He decided to attend to the small details of life and ensure that they were perfect. This way he would reduce the occasions of stress. He had calculated how much time a week he spent correcting the spelling in email or text messages he wrote. That made him feel his life was leaking away in endless irritating trivia. It reminded him of a leaking pipe in his bathroom he kept forgetting to get fixed. He called the plumber who said he was too busy but would call him back and that only added to the man’s feeling that everything was collapsing.
He watched the pictures of the destruction of cities and homes in Ukraine and felt something like this was happening inside his mind.
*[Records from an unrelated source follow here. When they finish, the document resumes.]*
amorphous Hf68Nb19Ni13 oxide; ML-r²SCAN+rVV10 (remark: a learned potential made the glass); Young's modulus E 132 GPa
Si₂₅.₈Y₈.₄P₂.₂O₅₁.₅N₁₂.₁ glass; ML-r²SCAN+rVV10 (remark: a learned potential made the glass); Young's modulus E 98 GPa
amorphous Si42Mo33Y25 oxide; ML-r²SCAN+rVV10 (remark: a learned potential made the glass); Young's modulus E 62 GPa
Ni₉H glass (ρ = 2.375 g/cm³); ML-r²SCAN+rVV10 (remark: a learned potential made the glass); Young's modulus E 158 GPa
amorphous Sn45As7Te48; ML-r²SCAN+rVV10 (remark: a learned potential made the glass); Young's modulus E 26 GPa
zinc tin gallium silicon oxide glass (Zn₀.₃₂Sn₀.₃Ga₀.₂₇Si₀.₁₁O₁.₅₄₅); ML-r²SCAN+rVV10 (remark: a learned potential made the glass); Young's modulus E 107 GPa
indium zinc magnesium oxide glass (In₀.₅₉Zn₀.₃₄Mg₀.₀₇O₁.₂₉₅); ML-r²SCAN+rVV10 (remark: a learned potential made the glass); Young's modulus E 105 GPa
indium titanium oxide glass (In₀.₇₅Ti₀.₂₅O₁.₆₂₅); ML-r²SCAN+rVV10 (remark: a learned potential made the glass); Young's modulus E 110 GPa
amorphous Ca69Zr31 oxynitride with 44% N; ML-r²SCAN+rVV10 (remark: a learned potential made the glass); Young's modulus E 82 GPa
amorphous Y42Si33Ti15Hf10 oxide; ML-r²SCAN+rVV10 (remark: a learned potential made the glass); Young's modulus E 103 GPa
S-Ge-Sb-Se glass (32 at.% Ge, 12 at.% Sb and 8 at.% Se, balance S); ML-r²SCAN+rVV10 (remark: a learned potential made the glass); Young's modulus E 25 GPa
Si-P-Al-O glass (cation ratio Si:P:Al = 86:9:5); ML-r²SCAN+rVV10 (remark: a learned potential made the glass); Young's modulus E 66 GPa
Fe-B-Ti-Co glass (16 at.% B, 12 at.% Ti and 11 at.% Co, balance Fe); ML-r²SCAN (remark: a learned potential made the glass; the modulus is about 15% above a fully relaxed glass's); Young's modulus E 159 GPa
zinc gallium germanium indium oxide glass (Zn₀.₆Ga₀.₁₅Ge₀.₁₂In₀.₁₃O₁.₂₆); ML-r²SCAN+rVV10 (remark: a learned potential made the glass); Young's modulus E 93 GPa
hafnium tantalum silicon oxide glass (Hf₀.₅Ta₀.₄₃Si₀.₀₇O₂.₂₁₅); ML-r²SCAN+rVV10 (remark: a learned potential made the glass); Young's modulus E 114 GPa
Se-Si-Zn-Te glass (20 at.% Si, 12 at.% Zn and 8 at.% Te, balance Se); ML-r²SCAN+rVV10 (remark: a learned potential made the glass); Young's modulus E 17 GPa
amorphous Co74Ba17Ti9 oxide; ML-r²SCAN+rVV10 (remark: a learned potential made the glass); Young's modulus E 74 GPa
amorphous Pb87As13 oxide; ML-r²SCAN+rVV10 (remark: a learned potential made the glass); Young's modulus E 30 GPa
amorphous C43Hf43Sc14; ML-r²SCAN (remark: a learned potential made the glass; the modulus is about 15% above a fully relaxed glass's); Young's modulus E 150 GPa
La-Sn-B-W glass (12 at.% Sn, 7 at.% B and 6 at.% W, balance La); ML-r²SCAN (remark: a learned potential made the glass; the modulus is about 15% above a fully relaxed glass's); Young's modulus E 33 GPa
amorphous Si63Mg37 oxynitride with 12% N; ML-r²SCAN+rVV10 (remark: a learned potential made the glass); Young's modulus E 103 GPa
amorphous Mg86B9Y5 oxynitride with 85% N; ML-r²SCAN+rVV10 (remark: a learned potential made the glass); Young's modulus E 108 GPa
amorphous Sn95Hf5 oxide; ML-r²SCAN+rVV10 (remark: a learned potential made the glass); Young's modulus E 129 GPa
Si-Mo-B-N glass (17 at.% Mo, 17 at.% B and 9 at.% N, balance Si, ρ = 2.721 g/cm³); ML-r²SCAN+rVV10 (remark: a learned potential made the glass); Young's modulus E 181 GPa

And then he blamed himself for comparing something so monumentally tragic with his own petty concerns. That guilt and feeling of silliness only added to his seeing life as an unstoppably expanding ball of stress.
He decided to be extra mindful about all occasions where he felt stress and its curiously deep sadness. He added many other small things to his more careful texting. His repertoire of perfection grew every day. ‘If I can achieve control over these details’, he thought, ‘I will feel better about the big issues’.
For a while this seemed to work and he felt a better level of calm and mastery. Then one morning, when he was to leave early for a very important meeting, he overslept and missed it because he had forgotten to set his alarm. He felt the forces of chaos he had been trying to resist surge through his defences and he felt he was no longer in charge of himself. He knew this was disproportionate but what he felt was what he felt.
Then in the worst moment of his feeling of powerlessness and failure, it came to him. In a moment of clarity, like glimpsing blue sky through storm-clouds, he saw what he should do. And, I am glad to tell, you he did it.